As I said, there are omens everwhere for members in the Club of the Damned.

I have started dreaming about Calista just these last few days.  She has not spoken to me or given me any worthwhile advice. My dreams are running to my standard nightmare: I need to be somewhere in a few short moments and everyone is pretty much either telling me to hurry up or impeding my efforts in every way possible.  I guess this is a pretty common nightmare: it is recalled by the white rabbit in Alice in Wonderland as he runs because he is late for a very important date (the mad hatter's tea-party I can only assume).  In my dreams these last two nights Calista is just a silent partner to her much more vocal mother telling me to hurry up.  Alice in Wonderland was Calista' second favourite book after the Harry Potter series.  She had two copies of it over her bed, had purchased and watched Tim Burton's version numerous times, had themed one of her major photographic projects around Alice in Wonderland, and had even started a new large tattoo of Alice herself on her left shoulder. How fitting is it that a girl who was running out of time was entranced by a story that centers much of its tale around how fleeting time really is? The tattoo will never be completed now; it was her original creation and Van will never use that template again. Time ran out.

I awoke yesterday morning with a smile on my face; I had remembered a Calista story in those few peaceful moments I have each morning before I remember that she is dead and gone.  When Calista was about four she and I got into a habit of going out on short excursions around Regina just because I liked showing my daughter off to the world (and also giving her mother a short break from motherhood).

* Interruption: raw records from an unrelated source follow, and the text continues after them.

Relaxed structures from a DFT study of Ga on Si's site in Si3N4 (P31c)

They can include metastable forms and reference structures, such as a clean host or a free molecule. Learned potentials proposed many of the starting structures, and made any amorphous part.

A periodic cell (GaN48Si35, charge -1), relaxed in r2SCAN:
84
Lattice="3.8763 -6.7139 5.6197 -7.7525 0 5.6197 -3.8763 -6.7139 -5.6197" pbc="T T T"
N -3.863 -6.729 -3.978
N -2.683 -8.865 -2.595
N -6.336 -6.7 -2.584
N -2.6 -4.609 -2.59
N -1.697 -11.219 -1.403
N -5.047 -9.332 -1.292
N -8.784 -6.401 -1.269
N -1.023 -6.387 -1.265
N -1.154 -2.63 -1.275
Si -3.576 -8.401 -1.165
N -3.89 -6.688 -1.19
Si -5.515 -6.12 -1.163
Si -2.557 -5.587 -1.163
N -5.615 -4.391 -1.227
Ga -1.359 -10.024 -0.023
Si -6.175 -9.599 -0.003
Si -7.973 -7.261 0.004
Si -0.203 -7.258 0.001
Si -5.235 -3.262 0.015
Si -2.307 -2.887 0.001
N -2.731 -8.756 0.234
N -6.33 -6.735 0.224
N -2.675 -4.573 0.223
N -5.583 -9.026 1.542
N -8.774 -7.03 1.543
N -1.039 -7.018 1.526
N -5.028 -4.07 1.545
N -1.691 -2.312 1.532
Si -10.309 -7.85 1.647
Si -2.577 -7.826 1.63
Si -1.625 -0.571 1.644
Si 0.309 -11.732 1.664
N -1.144 -10.874 1.655
Si -5.51 -7.29 1.652
N -3.893 -6.69 1.672
Si -3.568 -5.003 1.65
N -3.874 -11.183 2.503
N -7.74 -4.478 2.494
N -0.015 -4.493 2.458
Si -4.096 -12.867 2.817
Si -2.296 -10.532 2.834
Si -5.224 -10.154 2.816
Si -7.975 -6.164 2.822
Si -0.224 -6.183 2.801
Si -6.176 -3.818 2.81
Si 1.559 -3.845 2.786
Si -9.092 -3.443 2.803
Si -1.349 -3.448 2.802
N -6.505 -11.315 3.03
N -2.661 -8.835 3.033
N 1.388 -6.786 3.024
N -6.33 -6.689 3.039
N -2.638 -4.594 3.034
N -6.542 -2.133 3.029
N -5.004 -9.353 4.35
N -1.025 -6.397 4.348
N -5.554 -4.391 4.332
Si 2.234 -6.175 4.414
Si -6.452 -12.304 4.46
Si -3.554 -8.413 4.452
N -3.874 -6.71 4.467
Si -5.504 -6.125 4.46
Si -2.558 -5.586 4.455
Si -7.436 -1.709 4.456
N -7.663 -8.879 5.246
N -0.004 -8.949 5.311
N -3.871 -2.231 5.297
Si -6.179 -9.601 5.611
Si -0.218 -7.258 5.623
Si -5.217 -3.267 5.606
N -6.551 -11.293 5.846
N -2.626 -8.807 5.847
N 1.429 -6.746 5.833
N -2.667 -4.573 5.841
N -6.499 -2.119 5.834
N -6.321 -6.673 5.862
N -5.526 -9.037 7.138
N -5.035 -4.08 7.128
N -1.026 -7.012 7.158
Si -2.562 -7.822 7.271
Si -5.51 -7.303 7.254
N -3.882 -6.704 7.278
Si -3.572 -5.001 7.269
N -3.877 -6.735 10.074

A periodic cell (GaN48Si35, charge +1), relaxed in r2SCAN:
84
Lattice="3.8763 -6.7139 5.6197 -7.7525 0 5.6197 -3.8763 -6.7139 -5.6197" pbc="T T T"
N -3.864 -6.728 -3.977
N -2.683 -8.861 -2.603
N -6.331 -6.682 -2.595
N -2.601 -4.606 -2.6
N -1.699 -11.216 -1.42
N -5.045 -9.335 -1.299
N -8.781 -6.394 -1.279
N -1.019 -6.389 -1.277
N -1.154 -2.627 -1.282
Si -3.586 -8.409 -1.185
N -3.888 -6.684 -1.201
Si -5.527 -6.103 -1.169
Si -2.544 -5.576 -1.17
N -5.616 -4.382 -1.236
Ga -1.363 -10.034 -0.043
Si -6.181 -9.596 -0.014
Si -7.972 -7.261 -0.01
Si -0.199 -7.238 -0.006
Si -5.233 -3.255 0.006
Si -2.31 -2.885 -0.011
N -2.715 -8.738 0.216
N -6.326 -6.735 0.214
N -2.683 -4.573 0.213
N -5.585 -9.022 1.529
N -8.77 -7.025 1.53
N -1.033 -7.014 1.517
N -5.03 -4.063 1.535
N -1.698 -2.312 1.523
N -1.146 -10.862 1.641
Si -10.291 -7.85 1.638
Si -2.562 -7.82 1.63
Si -5.521 -7.296 1.643
Si -3.573 -4.983 1.645
Si -1.639 -0.581 1.638
Si 0.31 -11.718 1.658
N -3.892 -6.689 1.666
N -0.018 -4.487 2.442
N -3.877 -11.179 2.488
N -7.742 -4.475 2.48
Si -4.098 -12.864 2.806
Si -2.303 -10.532 2.829
Si -5.231 -10.15 2.796
Si -7.973 -6.157 2.805
Si -0.222 -6.17 2.795
Si -6.179 -3.812 2.797
Si 1.556 -3.845 2.766
Si -9.088 -3.439 2.799
Si -1.35 -3.445 2.789
N -6.51 -11.312 3.026
N -2.67 -8.833 3.018
N 1.39 -6.779 3.015
N -6.328 -6.684 3.03
N -2.634 -4.599 3.026
N -6.55 -2.126 3.019
N -5.011 -9.351 4.333
N -1.021 -6.393 4.336
N -5.558 -4.382 4.319
Si -3.558 -8.416 4.447
Si 2.222 -6.168 4.41
Si -5.511 -6.106 4.449
Si -6.44 -12.297 4.454
N -3.875 -6.704 4.459
Si -2.545 -5.58 4.452
Si -7.437 -1.72 4.451
N -7.662 -8.871 5.234
N -0.004 -8.944 5.297
N -3.871 -2.227 5.279
Si -6.165 -9.6 5.607
Si -0.221 -7.257 5.612
Si -5.214 -3.264 5.592
N -6.558 -11.287 5.838
N -2.626 -8.798 5.836
N -6.314 -6.674 5.85
N 1.429 -6.747 5.826
N -2.67 -4.571 5.835
N -6.495 -2.11 5.827
N -5.531 -9.037 7.133
N -1.023 -7.007 7.149
N -5.038 -4.075 7.114
Si -5.518 -7.308 7.247
Si -2.549 -7.821 7.263
N -3.882 -6.701 7.279
Si -3.577 -4.983 7.26
N -3.878 -6.73 10.078

A periodic cell (GaN48Si35, charge -3), relaxed in r2SCAN:
84
Lattice="3.8763 -6.7139 5.6197 -7.7525 0 5.6197 -3.8763 -6.7139 -5.6197" pbc="T T T"
N -3.873 -6.711 -3.994
N -2.724 -8.799 -2.595
N -6.346 -6.68 -2.605
N -2.626 -4.613 -2.595
N -5.063 -9.313 -1.255
N -8.752 -6.393 -1.26
N -1.05 -6.388 -1.265
N -1.146 -2.676 -1.282
N -3.927 -6.654 -1.196
Si -5.536 -6.099 -1.174
Si -2.583 -5.587 -1.164
N -5.61 -4.363 -1.232
Si -3.59 -8.378 -1.14
Ga -1.707 -10.155 -0.161
Si -6.206 -9.644 0.027
Si -7.961 -7.261 -0.003
Si -0.282 -7.327 0.008
Si -5.235 -3.241 0.016
Si -2.296 -2.892 0.01
N -6.333 -6.705 0.232
N -2.682 -4.57 0.233
N -2.756 -8.573 0.276
N -8.778 -7.042 1.53
N -5.032 -4.059 1.538
N -1.674 -2.313 1.538
Si 0.28 -11.71 1.636
N -1.147 -10.827 1.629
N -5.601 -9.014 1.554
Si -10.324 -7.852 1.623
N -1.057 -6.965 1.553
Si -1.623 -0.553 1.626
Si -2.59 -7.753 1.684
Si -5.52 -7.279 1.657
N -3.925 -6.639 1.736
Si -3.568 -4.975 1.68
N -3.824 -11.151 2.486
N -7.756 -4.499 2.48
N 0.037 -4.495 2.591
Si -4.118 -12.826 2.811
Si -2.266 -10.488 2.822
Si -5.196 -10.158 2.802
Si -7.998 -6.184 2.825
Si -0.224 -6.183 2.843
Si -6.19 -3.84 2.794
Si -9.114 -3.468 2.781
Si -1.313 -3.444 2.849
N -6.344 -11.402 3.005
N -6.355 -6.694 3.046
Si 1.627 -3.804 3.001
N -6.536 -2.162 3.003
N -2.671 -8.803 3.058
N 1.311 -6.95 3.053
N -2.629 -4.578 3.059
N -5.037 -9.345 4.346
Si 2.34 -6.29 4.308
N -5.576 -4.398 4.321
N -1.062 -6.401 4.376
Si -7.405 -1.786 4.448
Si -6.445 -12.33 4.465
Si -3.586 -8.404 4.471
N -3.905 -6.706 4.491
Si -5.536 -6.135 4.482
Si -2.593 -5.557 4.532
N -7.78 -8.949 5.247
N 0.008 -8.936 5.328
N -3.861 -2.211 5.253
Si -6.268 -9.62 5.581
Si -0.209 -7.235 5.621
Si -5.199 -3.253 5.588
N -6.542 -11.321 5.843
N 1.46 -6.719 5.779
N -6.49 -2.128 5.82
N -2.635 -8.802 5.851
N -6.376 -6.729 5.854
N -2.755 -4.577 5.908
N -5.568 -9.083 7.112
N -5.1 -3.943 7.1
Si -5.561 -7.359 7.248
N -1.026 -7.007 7.158
Si -2.587 -7.8 7.267
N -3.943 -6.742 7.292
Si -3.828 -4.986 7.588
N -4.894 -4.881 9.176
N -3.794 -6.852 10.104

A periodic cell (GaN48Si35, charge -1), relaxed in r2SCAN:
84
Lattice="3.8763 -6.7139 5.6197 -7.7525 0 5.6197 -3.8763 -6.7139 -5.6197" pbc="T T T"
N -3.879 -6.717 -3.979
N -2.664 -8.846 -2.614
N -6.328 -6.699 -2.593
N -2.63 -4.613 -2.589
N -1.632 -11.123 -1.296
N -5.07 -9.307 -1.305
N -8.789 -6.415 -1.286
N -1.029 -6.404 -1.272
N -5.55 -4.433 -1.255
N -1.167 -2.62 -1.278
Si -3.559 -8.441 -1.18
N -3.873 -6.735 -1.166
Si -5.502 -6.158 -1.155
Si -2.566 -5.603 -1.153
Si -1.364 -9.989 -0.001
Si -6.181 -9.599 -0.009
Si -7.992 -7.272 -0.008
Si -0.196 -7.25 0.009
Si -5.242 -3.26 -0.009
Si -2.319 -2.891 -0.007
N -2.675 -8.94 0.148
N -6.364 -6.745 0.208
N -2.687 -4.569 0.215
N -1.159 -10.815 1.541
N -5.573 -9.024 1.531
N -8.794 -7.012 1.524
N -0.917 -6.95 1.512
N -5.036 -4.023 1.543
N -1.695 -2.314 1.521
Si 0.308 -11.727 1.644
Si -10.317 -7.839 1.634
Si -5.538 -7.278 1.639
N -3.996 -6.62 1.648
Si -3.6 -4.991 1.644
Si -1.632 -0.58 1.639
Ga -2.569 -7.821 1.658
N -3.874 -11.198 2.506
N -7.758 -4.472 2.5
N 0.018 -4.452 2.529
Si -4.094 -12.88 2.808
Si -2.297 -10.544 2.838
Si -5.215 -10.146 2.813
Si -7.992 -6.162 2.816
Si -0.19 -6.148 2.798
Si -6.187 -3.811 2.807
Si 1.593 -3.816 2.816
Si -9.113 -3.443 2.811
Si -1.355 -3.44 2.804
N -6.5 -11.313 3.02
N -6.368 -6.712 3.035
N 1.452 -6.679 3.026
N -2.633 -4.593 3.016
N -6.549 -2.129 3.042
N -2.629 -8.914 3.152
N -1.007 -6.387 4.338
N -5.564 -4.408 4.33
Si -6.436 -12.301 4.447
N -5.051 -9.334 4.354
N -3.86 -6.724 4.446
Si -5.491 -6.148 4.425
Si 2.265 -6.13 4.446
Si -2.551 -5.595 4.432
Si -3.561 -8.436 4.473
Si -7.445 -1.704 4.456
N -7.758 -8.948 5.317
N -0.009 -8.941 5.292
N -3.888 -2.245 5.307
Si -6.195 -9.601 5.623
Si -0.216 -7.254 5.609
Si -5.232 -3.285 5.613
N -6.542 -11.296 5.839
N -6.287 -6.75 5.811
N 1.43 -6.73 5.831
N -2.664 -4.579 5.824
N -6.511 -2.123 5.832
N -2.653 -8.836 5.874
N -5.028 -4.095 7.146
N -5.57 -9.029 7.158
N -1.02 -7.027 7.15
Si -2.554 -7.837 7.274
Si -5.499 -7.291 7.254
N -3.865 -6.711 7.269
Si -3.553 -5.011 7.253
N -3.866 -6.719 10.084

A periodic cell (GaN48Si35, charge +1), relaxed in r2SCAN:
84
Lattice="3.8763 -6.7139 5.6197 -7.7525 0 5.6197 -3.8763 -6.7139 -5.6197" pbc="T T T"
N -3.885 -6.72 -3.952
N -2.671 -8.846 -2.606
N -6.331 -6.694 -2.592
N -2.633 -4.616 -2.587
N -1.643 -11.122 -1.299
N -5.074 -9.316 -1.305
N -8.79 -6.413 -1.287
N -1.028 -6.403 -1.279
N -5.559 -4.429 -1.258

 Perhaps our favourite field trip was to the Royal Saskatchewan Museum, found in the down-town core just off Wascana Park. While most of the kids seemed to gravitate to the large dinosaur fossils, Calista always headed for the dioramas of Native Canadian Life which filled half the bottom floor of the museum.  She seemed intrigued by the life-like depictions of traditional native life from the nineteenth and early twentieth century and could spend hours pointing and chatting in baby speak to me about the displays.  One day, while my back was turned for a moment, she decided to crawl into one of the exhibits; I guess she wanted to see what a dog-sled was like to ride in.  She managed to set off the motion sensor alarms and all of a sudden we have horns going off throughout the museum.  I did not have an idea what the heck was up, but she obviously knew exactly what had happened, since by the time I had turned to check on her whereabouts she had departed the exhibit and was running like a cut-cat down the museum hallway, past the security guards sprinting to respond to the alarm, laughing her fool head off all the way. By the time I caught up with her and scooped her into my arms, I was red faced and embarrassed (by this time I knew what the alarms meant) and she was just laughing to the point of tears. It was impossible to be angry with her because she obviously thought it was hilarious (especially how red-faced daddy was), but we departed the museum like Lot leaving Sodom: we did not look back and we did not return to the museum for a very long while (hoping that the guards would forgive the trangression over time).

I keep on on hoping that this nightmare is just another example of Calista running away from me, soon to be scooped back into my arms laughing her fool head off at my inconvenience.  Just let it be a dream.